Bull Queue with OpenTelemetry and Signoz = ❤️
Overview
We recently collaborated with a client, whose backend, developed and maintained by us, revealed through Opentelemetry data from Signoz, intermittent bursts of compute activity on the RDS PostgreSQL database. These bursts were triggered by processing data from a few internal requests, causing spikes in latency for consumer-facing (frontend) requests.
The backend operated on a master-slave architecture, where load-balanced masters handled all database writes/updates from incoming requests from slave servers. Despite the transient nature of these bursts, upgrading the RDS instance size seemed futile due to the intermittent workload increase, resulting in resource wastage. Although the database typically operated under a 40% load, during these bursts, it spiked to over 80%, leading to heightened latency in API response times across the entire system.
Challenges
- Upgrading the RDS Instance: Upgrading the RDS instance was not a viable option, since the database typically operated under a 40% load, and the bursts were intermittent. The added cost of upgrading the RDS instance would have been unjustifiable.
Solution
Upon analyzing OpenTelemetry data provided by Signoz, we pinpointed the requests responsible for the intermittent bursts and devised a strategy to address them effectively. Opting for a queue-based solution, we selected Bull Queue, a Redis-backed queue specifically tailored for NodeJS environments, to manage the processing of these requests.

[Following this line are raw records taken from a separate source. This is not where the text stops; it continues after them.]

compound & space group & case & method & result \\
\hline
AgAlTe2 & R-3m & - & PBE & average DOS within approximately ±0.2 eV of the Fermi level 0.358 states/eV per atom; ⟨v$_F$⟩ 5.153 10⁵ m/s \\
ScTi6W & P-6m2 & - & PET-OMAD-S (machine-learned potential) & E$_f$ 0.11 eV per atom \\
rhombohedral hafnium niobium carbide (HfNb$_4$C$_5$) & R-3m & ε$_{biax}$ = -1.2% in the (0001) plane & PBE & strain energy per atom 6.256 meV atom⁻¹; half-trace of the in-plane stress tensor (compression negative) -7.219 GPa \\
trigonal In$_3$NAsSb & P3m1 & at 1 GPa & r2SCAN & volume per atom 25.4 Å³ per atom \\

By implementing this queue system, we aimed to reduce the compute load on the RDS PostgreSQL database by offloading the processing of all requests in parallel to a queue processing specified number requests concurrently. This approach ensures that the database workload remains stable and stays within acceptable limits providing acceptable performance, even during peak activity periods.
Sample NodeJS setup File for Signoz
'use strict';
import { getNodeAutoInstrumentations } from '@opentelemetry/auto-instrumentations-node';
import { OTLPTraceExporter } from '@opentelemetry/exporter-trace-otlp-http';
import { Resource } from '@opentelemetry/resources';
import * as opentelemetry from '@opentelemetry/sdk-node';
import { SemanticResourceAttributes } from '@opentelemetry/semantic-conventions';
// Configure the SDK to export telemetry data to the console
// Enable all auto-instrumentations from the meta package
const exporterOptions = {
url: '<tracer_endpoint>',
};
const traceExporter = new OTLPTraceExporter({ ...exporterOptions });
const sdk = new opentelemetry.NodeSDK({
traceExporter,
instrumentations: [getNodeAutoInstrumentations()],
resource: new Resource({
[SemanticResourceAttributes.SERVICE_NAME]: '<app_name>',
}),
});
// initialize the SDK and register with the OpenTelemetry API
// this enables the API to record telemetry
sdk.start();
// gracefully shut down the SDK on process exit
process.on('SIGTERM', () => {
sdk.shutdown()
.then(() => console.log('Tracing terminated'))
.catch((error) => console.log('Error terminating tracing', error))
.finally(() => process.exit(0));
});
export default sdk;
Sample Bull Queue setup File for NestJS
/** @format */
import { BullModule } from '@nestjs/bull';
import { Module } from '@nestjs/common';
import ConfigService from '../services/config.service.js';
import ConfigModule from './config.module.js';
@Module({
imports: [
ConfigModule,
BullModule.forRootAsync({
useFactory: async (configService: ConfigService) => {
return {
redis: {
host: '<some_redis_host>',
port: 6379,
},
settings: {
maxStalledCount: 10,
},
defaultJobOptions: {
attempts: 1,
removeOnComplete: { age: 3600 * 10, count: 5000 },
removeOnFail: {
count: 20000,
age: 3600 * 20,
},
timeout: 3600,
},
};
},
inject: [ConfigService],
}),
,
],
providers: [],
exports: [],
})
export class AppModule {}
Improvements
Since implementing Bull Queue, our backend infrastructure has seen notable enhancements. The queue efficiently manages requests, curbing bursts of compute activity and maintaining stable database loads. This ensures minimal latency for consumer-facing operations, even during peak times. Resource utilization is optimized, eliminating the need for costly upgrades.

List to All the traces for the selected app, you can filter the traces, check latency, error rate and other metrics
Tech Stack Used
- NodeJS (NestJS - Typescript) as the backend framework
- Bull Queue with Redis as the queue processing solution.
- TypeORM with Postgres for Database
- CI/CD Tool Used: Gitlab CI/CD
- Cloud Infrastructure: AWS with Load Balancers on AWS ECS
- NextJS to serve frontend.
- Signoz Opentelemetry for monitoring.